Well, that’s it.  Vacation is over.  It was so incredibly good.  Far beyond what I could have hoped for in a vacation.  So I take a deep breath and I close my eyes to sleep tonight unsure of what tomorrow brings, which is, I suppose, true about any day.  I end vacation tired and satisfied.

We’ve had a dishwasher while here in Saint John (and have enjoyed making full use of it, despite some pangs of guilt).  Candice found the following passage in Miracle of  Mindfulness by Thich Nhat Hanh. It seems so appropriate in light of the pending return to a life with more daily responsibilities than I am use to carrying.  It reminds me that I must learn, again and again, to live present in each moment. It would be so easy to look back at vacation and wish for these days again, because they have been so enjoyable.  For that matter, it would be so easy to look back at my time at SSU, or at home with family, or my childhood and long to be there again.  At the same time, it is so easy to worry about coming changes, the future, my “life plan”, where the heck I’m going and on what road.  But all of that distracts me from the opportunity that is here and now.  The opportunity to learn, grow, develop, enjoy, breathe, digest.

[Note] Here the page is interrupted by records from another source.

formula & symmetry & case & experimental value & method & hole mass (harmonic mean over directions) [m_e] & energy relative to the unstrained cell [meV/atom] & mean in-plane stress, positive in tension [GPa] \\
\hline
8H-carborundum & P6$_{3}$mc & (10$\bar{1}$0) in-plane biaxial strain of +1.6% & unstrained SiC (4H, P63mc): hole mass = 1 m_e (density-of-states) & PBEsol & 0.626 & 8.537 & 8.320 \\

When Au6InSb [I4/mmm] is calculated with r²SCAN, the volume is 19 Å³ per atom. When Ag1 Cs1 F2 [Cmcm] is calculated with r²SCAN, the formation energy is -2.0 eV per atom. We ran r²SCAN on ordered Hf0.5Zr1.5InC [P3m1] and found that its volume is 18 Å³ per atom. When Y6MgZn [I4/mmm] is calculated with r²SCAN, the colour CIELAB (L*) is 74, the colour CIELAB (a*) is 6, the colour CIELAB (b*) is -4 and the colour CIELAB (C*) is 7. We ran r²SCAN on Ta4C2SbAs [P-6m2] and found that its volume is 15 Å³ per atom. We ran r²SCAN on Co2 Ga4 Rh1 [I4/mmm] and found that its volume is 14 Å³ per atom. We ran HSE on Ca1 N2 Th1 [I4_1/amd] and found that its calculated band gap is 1.9 eV. When Ca5Si2Bi [I4/mcm] is calculated with r²SCAN, the mean Bader basin volume (Ca) is 16.5 Å³, the mean Bader basin volume (Si) is 39.5 Å³ and the mean Bader basin volume (Bi) is 59.1 Å³.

Simulation summary

With HSE, we obtain for a C dangling bond (backed by three Si, a C adatom over a second-layer C) with N in place of the C near the interface of SiO2 on the polar faces of 4H-SiC (d = 0.4 Å into a-SiO2 from interface 1, 4H-SiC(0001) Si face / a-SiO2) (remark: one site in one model) a net spin moment (charge state -1) of 1 μB, a length of the N atom's shortest bond, to Si (charge state -1) of 1.782 Å, an intrinsic atomic orbital (IAO) charge of the N atom (charge state -1) of -1.05 e and a largest Hirshfeld spin of one atom, on Si (charge state -1) of 0.55 μB.

With PBE0-D3(BJ)//ωB97X-D3(BJ), we obtain for gaseous MoClBr4 (name: tetrabromochloromolybdenum) (remark: not checked against measurements) a vertical ionization energy of 8.90 eV, a vertical electron affinity of 3.43 eV, an adiabatic electron affinity of 4.13 eV and an anion vertical detachment energy of 4.16 eV.

With HSE, we obtain for CuSe [Cmcm] (r2SCAN structure, axes a < b < c) a ballistic conductance per area (across the (001) plane) of 0.127 ×10¹⁵ S/m², a ballistic conductance per area (across the (100) plane) of 0.400 ×10¹⁵ S/m², a ballistic conductance per area (across the (010) plane) of 0.365 ×10¹⁵ S/m², a ballistic conductance per area (across the (110) plane) of 0.384 ×10¹⁵ S/m², a ballistic conductance per area (across the (101) plane) of 0.392 ×10¹⁵ S/m² and a ballistic conductance per area (across the (011) plane) of 0.340 ×10¹⁵ S/m².

With PBEsol (partly with r²SCAN force constants) + T-matrix and Boltzmann transport, we obtain for iron replacing gallium (FeGa) in monoclinic gallium sesquioxide (octahedral Ga site, charge +2, 3 unpaired electrons, no free-carrier scattering, 1e20 defects/cm³, 300 K, relaxation-time approximation) (remark: the same calculation in r2SCAN missed its lab check on dopants that give free carriers; the defect's scattering is probably a little low; leaves out scattering by the defect's spin or reorientation; the change in the bonds probably reaches beyond the atoms calculated; sensitive to a small gap between the defect's levels) a phonon frequency (below which 50% of the heat is carried) of 2.1 THz and a phonon mean free path (below which 50% of the heat is carried) of 76 nm.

This is a long quote, but well worth reading.  Especially if you, like me, have a lot of dishes to wash.

Thirty years ago, when I was still a novice at Tu Hieu Pagoda, washing the dishes was hardly a pleasant task. During the Season of Retreat when all the monks returned to the monastery, two novices had to do all the cooking and wash the dishes for sometimes well over one hundred monks. There was no soap. We had only ashes, rice husks, and coconut husks, and that was all. Cleaning such a high stack of bowls was a chore, especially during the winter when the water was freezing cold. Then you had to heat up a big pot of water before you could do any scrubbing. Nowadays one stands in a kitchen equipped with liquid soap, special scrubpads, and even running hot water which makes it all the more agreeable. It is easier to enjoy washing the dishes now. Anyone can wash them in a hurry, then sit down and enjoy a cup of tea afterwards. I can see a machine for washing clothes, although I wash my own things out by hand, but a dishwashing machine is going just a little too far!

While washing the dishes one should only be washing the dishes, which means that while washing the dishes one should be completely aware of the fact that one is washing the dishes. At first glance, that might seem a little silly: why put so much stress on a simple thing? But that’s precisely the point. The fact that I am standing there and washing these bowls is a wondrous reality. I’m being completely myself, following my breath, conscious of my presence, and conscious of my thoughts and actions. There’s no way I can be tossed around mindlessly like a bottle slapped here and there on the waves.

In the United States, I have a close friend named Jim Forest. When I first met him eight years ago, he was working with the Catholic Peace Fellowship. Last winter, Jim came to visit. I usually wash the dishes after we’ve finished the evening meal, before sitting down and drinking tea with everyone else. One night, Jim asked if he might do the dishes. I said, “Go ahead, but if you wash the dishes you must know the way to wash them.” Jim replied, “Come on, you think I don’t know how to wash the dishes?” I answered, “There are two ways to wash the dishes. The first is to wash the dishes in order to have clean dishes and the second is to wash the dishes in order to wash the dishes.” Jim was delighted and said, “I choose the second way—to wash the dishes to wash the dishes.” From then on, Jim knew how to wash the dishes. I transferred the “responsibility” to him for an entire week.

If while washing dishes, we think only of the cup of tea that awaits us, thus hurrying to get the dishes out of the way as if they were a nuisance, then we are not “washing the dishes to wash the dishes.” What’s more, we are not alive during the time we are washing the dishes. In fact we are completely incapable of realizing the miracle of life while standing at the sink. If we can’t wash the dishes, the chances are we won’t be able to drink our tea either. While drinking the cup of tea, we will only be thinking of other things, barely aware of the cup in our hands. Thus we are sucked away into the future —and we are incapable of actually living one minute of life.